The other day, President Barack Obama met with the Tibetan Dali Lama in the White House—doing so in the Map Room as opposed to the Oval Office in an apparent attempt to mute any “official” aura for the meeting. It was sort of like trying to kowtow to one audience while powwowing with another. Likely the nuance was lost on the government in Beijing. Of course, past presidents have received the Tibetan leader—a man who has become a symbol for freedom and a persistent reminder of the oppression of his people at the hands of the Chinese regime.
It was 38 years ago this week that President Richard Nixon played the historic China Card—a geopolitical masterstroke during the Cold War. It was all part of a strategic view of the world and effectuated from a position of strength. We were powerful; they were backward—technologically, culturally, and with obvious political deficiencies. That moment remains a high water mark in Nixon’s presidency—a moment in time that even the most determined critics concede positively to his legacy.

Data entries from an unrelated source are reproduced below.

formula  symmetry  case  method  remark  result
orthorhombic Mo₂GaB₂  Immm  B vacancy migration, path: the easiest  ML-r2SCAN on a learned potential's paths  -  migration energy 1.37 eV
orthorhombic PtSe(011)  Pnma  -  an ML model of the study of adsorption in HSE06+D4 (starting from r2SCAN's structures)  -  HSE06+D4 adsorption energy of hydrogen -0.34 eV
orthorhombic Ba₂La₂SnS₃  Pmma  -  ML-DFT (PBEsol)  -  B0 52 GPa
rhombohedral Ba₈Ga₁₅Si₄  R3m  interchange of one Si atom and one Ba atom, charge: 0  ML-DFT (r2SCAN)  -  close anti-site pair energy 2.68 eV
Ti3TaB3Sb2  P21/m  -  ML-DFT (r2SCAN)  -  shear modulus μ 70 GPa
P-6m2 WN(0001) on P-3m1 PtSe2(0001)  -  -  ML-r2SCAN+rVV10  this method failed a lab check  separation work 2.32 J/m^2
monoclinic CdCO₃·H₂O  C2/c  -  ML-hybrid DFT (HSE06)  -  estimated band-gap energy 5.26 eV
tetragonal MnCoNi₆(101)  P4/mmm  -  ML-DFT (r2SCAN)  -  work function φ 4.43 eV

But what would Mr. Nixon think now?
These days, admittedly, the whole issue of U.S.-China relations is a sticky one for our current President. It is one of many examples of how different things are when you are governing as opposed to campaigning for office—although it is hard to tell which is which in Washington these days. Mario Cuomo famously talked years ago about politics being “poetry” and governing “prose.”

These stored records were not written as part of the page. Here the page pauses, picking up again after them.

# Estimates from a network trained on simulations for known or invented materials

CoEuO3 perovskite; ML-DFT-r2SCAN; cohesive energy: 5.36 eV/atom
cubic LaSb(100)/fcc Pd(111) junction; ML-r2SCAN+rVV10; shortest distance across: 2.59 Å
tetragonal ordered NaI0.25Cl0.75 in I-42m, No. 121; ML-r2SCAN+rVV10 shifted to the HSE06 gap; onset of direct absorption at 10 per μm: 6.21 eV
trigonal AlCuIO6 in P-31c, No. 163; ML-DFT-r2SCAN; electron mass (along c): 9.2 m_e
Rh6PtBa in C2/m; ML-DFT-r2SCAN; Young's modulus: 154 GPa
La6Ta2Al6CrGe3 in P6/mmm; ML-DFT-r2SCAN; elastic constant (C13): 46 GPa
rhombohedral ScNaSe2 in R-3m, No. 166; ML-DFT-r2SCAN; mean phonon frequency: 155 cm-1
rhombohedral CuPd6Cr in R32, No. 155; ML-DFT-r2SCAN; resistivity times mean free path: 12.7 ×10⁻¹⁶ Ω m²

Dealing with potential adversaries—and even some friends—is always best when you do so from a position of strength. It’s true in military and national defense (“peace through strength”) and it’s true in economics, as well. The scriptures remind us, “The borrower is servant to the lender.” And when one party is deep in financial debt to another a certain measure of leverage is ceded to the lender.
How this dynamic will play out in the immediate future is anyone’s guess, but owing nearly $800 billion to the Chinese should raise a flag—a red one. And it should come as no surprise if and when those to whom we owe such copious amounts of money begin to squeeze us on the international stage.